I would really appreciate your knowledge on these issues.

  1. Allocate shared memory with the combined size of the two arrays. Pass the size of the first array to the kernel as a parameter so the kernel would know the offset of the starting address of the second array.

  2. In the documentation that I’ve read I’ve never seen any mentioning of the register keyword. I would expect the compiler to be smart enough to leave frequently used variables of structures in register. You can confirm the behaviour of the compiler using cuobjdump -sass file. In case the behaviour is not what you want, you can declare the things you want to keep in registers as variables and do the load and store explicitly before and after the computation.

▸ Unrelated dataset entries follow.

Estimates, from a fitted model

Columns: ML-estimated volume per atom [Å³]; ML-estimated formation enthalpy [eV/atom]; ML-estimated Debye temperature θ_D [K]
MgAu2Cl8, 26 -0.79 138
ZrAs2O7 [Pbca], 14.7 -2.16 423
LiNb3P4O12, 13.8 -2.58 414
La3Fe3.08Al1.92SnO14, 12.8 -2.79 424
KI(CO)2, 22 -1.02 175
MnAl3Bi5, 28 -0.09 138
La6TeS12, 24 -2.03 278
Hf4FeC3 [P63/mmc], 13.5 -0.90 427
Y2In9Ru5, 19.6 -0.33 278
Cs2Ba2O7F2, 20 -1.98 200
CoNi2O4, 9.7 -1.26 434
MnCu2Sb, 15.3 -0.06 226
CaPWO6F, 12.8 -2.79 390
YbCu10Ge2, 13.2 -0.18 305
Ca12Si17(B4O29)2, 11.1 -3.23 666
rhombohedral Cs0.6Na3Li0.4Mo2H12O14 [R3c], 11.5 -1.48 309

# Approximate values from a learned model for known or invented materials (not first-principles results)

When Ge(110) covered by WIr is calculated with ML-r²SCAN with HSE06 band edges (remark: this method failed a lab check), the n-type Schottky barrier is 0.55 eV.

Estimates from a network trained on simulations for possibly hypothetical materials.

Al, dilute solid solution of silicon by ML-r²SCAN → solution energy E_sol (elemental solute reference) 0.66 eV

  3. You’re saying that every time the kernel is invoked the argument array would be different? What you are thinking is not impossible, but it would appear quite weird to me. Kernel arguments must have fixed size known at compile time, and to do what you want perhaps you’ll need an argument space as large as the maximal size of the array you want to pass in.

__global__ void kernel(int arg1, int arg2, int arg3, int arg4, int arg5, int arg6, int arg7, int arg8...)

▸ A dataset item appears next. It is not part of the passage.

crystal; space group; theory; total integrated IR intensity [km/mol]
BaBi2O2F4; P3; ML-r2SCAN meta-GGA; 4756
Properties predicted by machine learning for known or invented materials (not first-principles results):

At the ML-r2SCAN+rVV10 level, the MoMnSO6 bilayer (remark: this method failed a lab check) shows a work of separation of 0.409 J/m².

Wouldn’t this be very weird? Copying to global memory looks like a rather straightforward solution and the overhead can be completely hidden if the second kernel launch’s arguments do not depend on the result of the first kernel launch, and if the kernel is not extremely short.

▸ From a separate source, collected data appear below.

- film of cubic YZn(110) on cubic KBr(110): ML-r2SCAN+rVV10 with HSE06 band edges (remark: this method failed a lab check) electron barrier 0.91 eV
- film of fluorite-type NiSi2(110) on spinel Mg2GeO4(110): ML-r2SCAN+rVV10 with HSE06 band edges (remark: this method failed a lab check) electron barrier 1.46 eV
- Fd-3m LaNi2(111) on P4/nmm PrOI(001): ML-r2SCAN+rVV10 with HSE06 band edges (remark: this method failed a lab check; 4f levels left out) electron barrier 0.65 eV
- film of rhombohedral NiS(10-11) on tetragonal BiOF(001): ML-r2SCAN+rVV10 with HSE06 band edges (remark: this method failed a lab check) electron barrier 1.24 eV
- film of hexagonal BaAg5(10-10) on cubic InSb(110): ML-r2SCAN+rVV10 with HSE06 band edges (remark: this method failed a lab check) electron barrier -0.13 eV
- film of trigonal HfTe2(0001) on trigonal TiS2(0001): ML-r2SCAN+rVV10 with HSE06 band edges (remark: this method failed a lab check) electron barrier 0.24 eV
- film of trigonal Sc2C(0001) on hexagonal BN(0001): ML-r2SCAN+rVV10 with HSE06 band edges (remark: this method failed a lab check) electron barrier 1.59 eV
- film of cubic Co2MnGa(110) on antifluorite Mg2Si(110), coincidence cell 2: ML-r2SCAN+rVV10 with HSE06 band edges (remark: this method failed a lab check) electron barrier -0.03 eV
- film of fcc Ag(111) on tetragonal K2MgH4(001): ML-r2SCAN+rVV10 with HSE06 band edges (remark: this method failed a lab check) electron barrier 2.20 eV
- R-3m Bi3Se4(0001) on P6/mmm Li3N(11-20): ML-r2SCAN+rVV10 with HSE06 band edges (remark: this method failed a lab check) electron barrier 1.19 eV
- I4/m Ta4N5(001) on P4mm PbTiO3(210): ML-r2SCAN+rVV10 with HSE06 band edges (remark: this method failed a lab check) electron barrier 0.33 eV
- film of tetragonal Hf3Te2(001) on cubic KCl(100): ML-r2SCAN+rVV10 with HSE06 band edges (remark: this method failed a lab check) electron barrier 3.55 eV
- film of cubic TmMg(100) on monoclinic SrBi2O4(100): ML-r2SCAN+rVV10 with HSE06 band edges (remark: this method failed a lab check; 4f levels left out) electron barrier 0.30 eV
- film of pyrite-type CuS2(100) on orthorhombic Si2N2O(110): ML-r2SCAN+rVV10 with HSE06 band edges (remark: this method failed a lab check) electron barrier 4.83 eV
- film of fcc Au(111) on tetragonal TiS2(100): ML-r2SCAN+rVV10 with HSE06 band edges (remark: this method failed a lab check) electron barrier 0.31 eV
- film of hexagonal Mg(10-11) on rhombohedral NaLuS2(10-14): ML-r2SCAN+rVV10 with HSE06 band edges (remark: this method failed a lab check) electron barrier 0.53 eV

  1. What if the two arrays had different types?

  2. I’d rather not trust the compiler. If anyone knows more about how structs are stored in memory it would be helpful. I could use the variables without the struct but it would be sort of an ugly solution.

  3. That’s what I thought. I was hoping for some sort of trick to pass arrays as parameters, because I have a short kernel which is executed very often and the overhead is noticeable relative to the time it takes the kernel to execute.

__global__ void kernel(int size1, int size2)


	extern __shared__ Type1 Array1[];

	Type2 *Array2 = (Type2*)(Array1 + size1 / sizeof(Type1));

  1. The compiler rarely resorts to local memory. If you pass the struct(s) in from global memory, then the struct(s) will at least get cached at L1. If you declare an array of struct from inside your kernel, and the array cannot fit into the available amount of registers, then the array will be stored in local memory, which is cached at L2 only. If you declare the array from inside the kernel and the array is small enough to fit into the registers that a thread has, then the entire array will stay in registers. In the cases where global or local memory is used, it is without doubt that the compiler must load certain parts of the struct into register in order to do any non-atomic operations. As for how long the the loaded parts can stay in register it certainly depends on your register pressure as well as the frequency of reference.

  2. If I were you, I would try altering the algorithm to make a single kernel launch run long enough.

If you’re on Windows Vista/7, maybe you want to go on Linux instead or switch to the TCC driver.

Yes I’d rather do more work in the kernel but the nature of the program won’t allow that.

Thank you, you’ve been very helpful.